What is expected:
The email about using FIEMAP for FIBMAP calls has a Cc field. List every address given in that field.

Source text:
=-=-=

All of lore.kernel.org
 help / color / mirror / Atom feed
From: "Darrick J. Wong" <darrick.wong@oracle.com>
To: Carlos Maiolino <cmaiolino@redhat.com>
Cc: linux-fsdevel@vger.kernel.org, hch@lst.de, adilger@dilger.ca,
	sandeen@redhat.com, david@fromorbit.com
Subject: Re: [PATCH 09/10 V2] Use FIEMAP for FIBMAP calls
Date: Mon, 4 Feb 2019 10:27:22 -0800	[thread overview]
Message-ID: <20190204182722.GA32119@magnolia> (raw)
In-Reply-To: <20190204151147.rra4n7k56ec4ndob@hades.usersys.redhat.com>

On Mon, Feb 04, 2019 at 04:11:47PM +0100, Carlos Maiolino wrote:
> Hi, Sorry for the long delay Darrick.
> 
> > > +	fextent.fe_logical = 0;
> > > +	fextent.fe_physical = 0;
> > > +	fieinfo.fi_extents_max = 1;
> > > +	fieinfo.fi_extents_mapped = 0;
> > > +	fieinfo.fi_extents_start = &fextent;
> > > +	fieinfo.fi_start = start;
> > > +	fieinfo.fi_len = 1 << inode->i_blkbits;
> > > +	fieinfo.fi_flags = 0;
> > > +	fieinfo.fi_cb = fiemap_fill_kernel_extent;
> > > +
> > > +	error = inode->i_op->fiemap(inode, &fieinfo);
> > > +
> > > +	if (error)
> > > +		return error;
> > > +
> > > +	if (fieinfo.fi_flags & (FIEMAP_EXTENT_UNKNOWN |
> > > +				FIEMAP_EXTENT_ENCODED |
> > > +				FIEMAP_EXTENT_DATA_INLINE |
> > > +				FIEMAP_EXTENT_UNWRITTEN))
> > > +		return -EINVAL;
> > 
> > AFAICT, three of the filesystems that support COW writes (xfs, ocfs2,
> > and btrfs) do not return bmap results for files with shared blocks.
> > This check here should include FIEMAP_EXTENT_SHARED since external
> > overwrites of a COW file block are bad news on btrfs (and ocfs2 and
> > xfs).

=-=-=

Listed records:
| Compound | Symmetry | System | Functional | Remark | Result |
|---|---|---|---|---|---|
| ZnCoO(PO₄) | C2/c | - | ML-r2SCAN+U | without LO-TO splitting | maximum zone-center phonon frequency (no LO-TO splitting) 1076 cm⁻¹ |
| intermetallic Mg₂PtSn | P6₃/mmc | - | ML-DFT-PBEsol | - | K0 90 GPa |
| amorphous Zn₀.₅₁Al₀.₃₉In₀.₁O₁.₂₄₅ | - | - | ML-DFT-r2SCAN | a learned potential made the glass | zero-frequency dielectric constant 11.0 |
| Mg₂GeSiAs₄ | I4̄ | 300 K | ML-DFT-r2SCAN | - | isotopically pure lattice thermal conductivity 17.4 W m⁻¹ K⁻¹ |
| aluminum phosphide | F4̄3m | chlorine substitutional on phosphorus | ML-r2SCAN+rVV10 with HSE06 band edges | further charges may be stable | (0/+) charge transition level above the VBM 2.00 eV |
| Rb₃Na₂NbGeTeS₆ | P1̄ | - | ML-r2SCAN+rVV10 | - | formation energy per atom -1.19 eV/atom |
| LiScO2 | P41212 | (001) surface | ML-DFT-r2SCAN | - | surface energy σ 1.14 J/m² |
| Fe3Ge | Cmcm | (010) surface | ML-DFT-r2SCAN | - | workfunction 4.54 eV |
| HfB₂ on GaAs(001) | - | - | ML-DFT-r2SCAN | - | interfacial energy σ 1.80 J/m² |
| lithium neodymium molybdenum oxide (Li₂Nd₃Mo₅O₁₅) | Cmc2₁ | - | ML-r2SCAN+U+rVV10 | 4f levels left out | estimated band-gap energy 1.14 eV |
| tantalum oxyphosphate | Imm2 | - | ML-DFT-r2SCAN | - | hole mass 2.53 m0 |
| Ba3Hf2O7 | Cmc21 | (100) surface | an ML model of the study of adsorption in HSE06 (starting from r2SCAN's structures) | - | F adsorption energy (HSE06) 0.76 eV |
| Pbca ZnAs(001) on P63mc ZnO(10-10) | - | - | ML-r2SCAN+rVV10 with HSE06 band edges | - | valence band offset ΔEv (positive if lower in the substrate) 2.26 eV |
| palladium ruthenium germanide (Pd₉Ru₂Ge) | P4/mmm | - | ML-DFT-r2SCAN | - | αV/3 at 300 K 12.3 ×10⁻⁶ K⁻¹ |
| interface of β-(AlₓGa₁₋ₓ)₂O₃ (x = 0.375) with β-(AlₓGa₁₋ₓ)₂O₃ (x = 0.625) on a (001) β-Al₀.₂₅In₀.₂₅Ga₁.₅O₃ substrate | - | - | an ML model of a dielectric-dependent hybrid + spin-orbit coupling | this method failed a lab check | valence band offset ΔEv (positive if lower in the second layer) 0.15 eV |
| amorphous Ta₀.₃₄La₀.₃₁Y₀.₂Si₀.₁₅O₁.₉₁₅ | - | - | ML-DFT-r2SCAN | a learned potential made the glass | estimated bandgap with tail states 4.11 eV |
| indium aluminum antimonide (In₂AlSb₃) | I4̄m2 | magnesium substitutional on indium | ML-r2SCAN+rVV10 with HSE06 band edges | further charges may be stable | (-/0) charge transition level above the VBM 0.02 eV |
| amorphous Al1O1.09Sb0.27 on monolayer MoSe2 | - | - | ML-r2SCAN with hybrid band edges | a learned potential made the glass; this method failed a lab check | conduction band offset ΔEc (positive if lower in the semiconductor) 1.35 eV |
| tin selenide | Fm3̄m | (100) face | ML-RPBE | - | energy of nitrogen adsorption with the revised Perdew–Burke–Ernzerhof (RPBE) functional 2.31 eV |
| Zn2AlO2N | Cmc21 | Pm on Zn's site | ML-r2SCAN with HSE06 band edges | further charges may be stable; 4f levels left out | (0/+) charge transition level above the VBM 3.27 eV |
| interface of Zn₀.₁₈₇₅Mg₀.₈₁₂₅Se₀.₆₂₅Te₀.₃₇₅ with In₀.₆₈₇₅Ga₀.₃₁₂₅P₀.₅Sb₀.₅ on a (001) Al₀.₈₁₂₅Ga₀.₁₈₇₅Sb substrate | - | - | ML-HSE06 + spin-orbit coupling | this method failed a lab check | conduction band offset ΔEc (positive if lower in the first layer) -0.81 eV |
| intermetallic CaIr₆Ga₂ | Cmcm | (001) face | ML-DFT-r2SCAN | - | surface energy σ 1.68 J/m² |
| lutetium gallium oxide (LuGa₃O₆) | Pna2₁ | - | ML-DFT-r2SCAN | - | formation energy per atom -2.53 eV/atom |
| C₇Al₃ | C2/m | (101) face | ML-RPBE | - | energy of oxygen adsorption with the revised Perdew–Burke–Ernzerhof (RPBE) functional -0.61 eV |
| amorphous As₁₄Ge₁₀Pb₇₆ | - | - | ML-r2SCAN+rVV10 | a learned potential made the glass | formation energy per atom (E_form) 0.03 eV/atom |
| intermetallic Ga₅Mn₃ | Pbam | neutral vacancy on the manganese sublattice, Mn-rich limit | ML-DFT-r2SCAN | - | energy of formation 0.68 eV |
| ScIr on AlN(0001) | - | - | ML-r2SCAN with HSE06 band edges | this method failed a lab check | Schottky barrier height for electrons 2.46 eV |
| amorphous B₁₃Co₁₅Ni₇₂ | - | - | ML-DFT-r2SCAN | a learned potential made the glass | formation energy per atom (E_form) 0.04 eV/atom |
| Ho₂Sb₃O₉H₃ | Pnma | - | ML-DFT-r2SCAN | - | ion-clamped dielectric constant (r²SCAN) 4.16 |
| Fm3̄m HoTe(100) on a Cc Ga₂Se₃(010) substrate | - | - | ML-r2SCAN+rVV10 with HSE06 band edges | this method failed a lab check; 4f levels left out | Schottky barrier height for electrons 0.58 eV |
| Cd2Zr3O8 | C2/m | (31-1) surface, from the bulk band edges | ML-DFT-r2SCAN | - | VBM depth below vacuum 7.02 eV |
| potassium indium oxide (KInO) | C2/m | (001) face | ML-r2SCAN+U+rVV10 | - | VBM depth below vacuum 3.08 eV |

=-=-=

Output:
linux-fsdevel@vger.kernel.org
hch@lst.de
adilger@dilger.ca
sandeen@redhat.com
david@fromorbit.com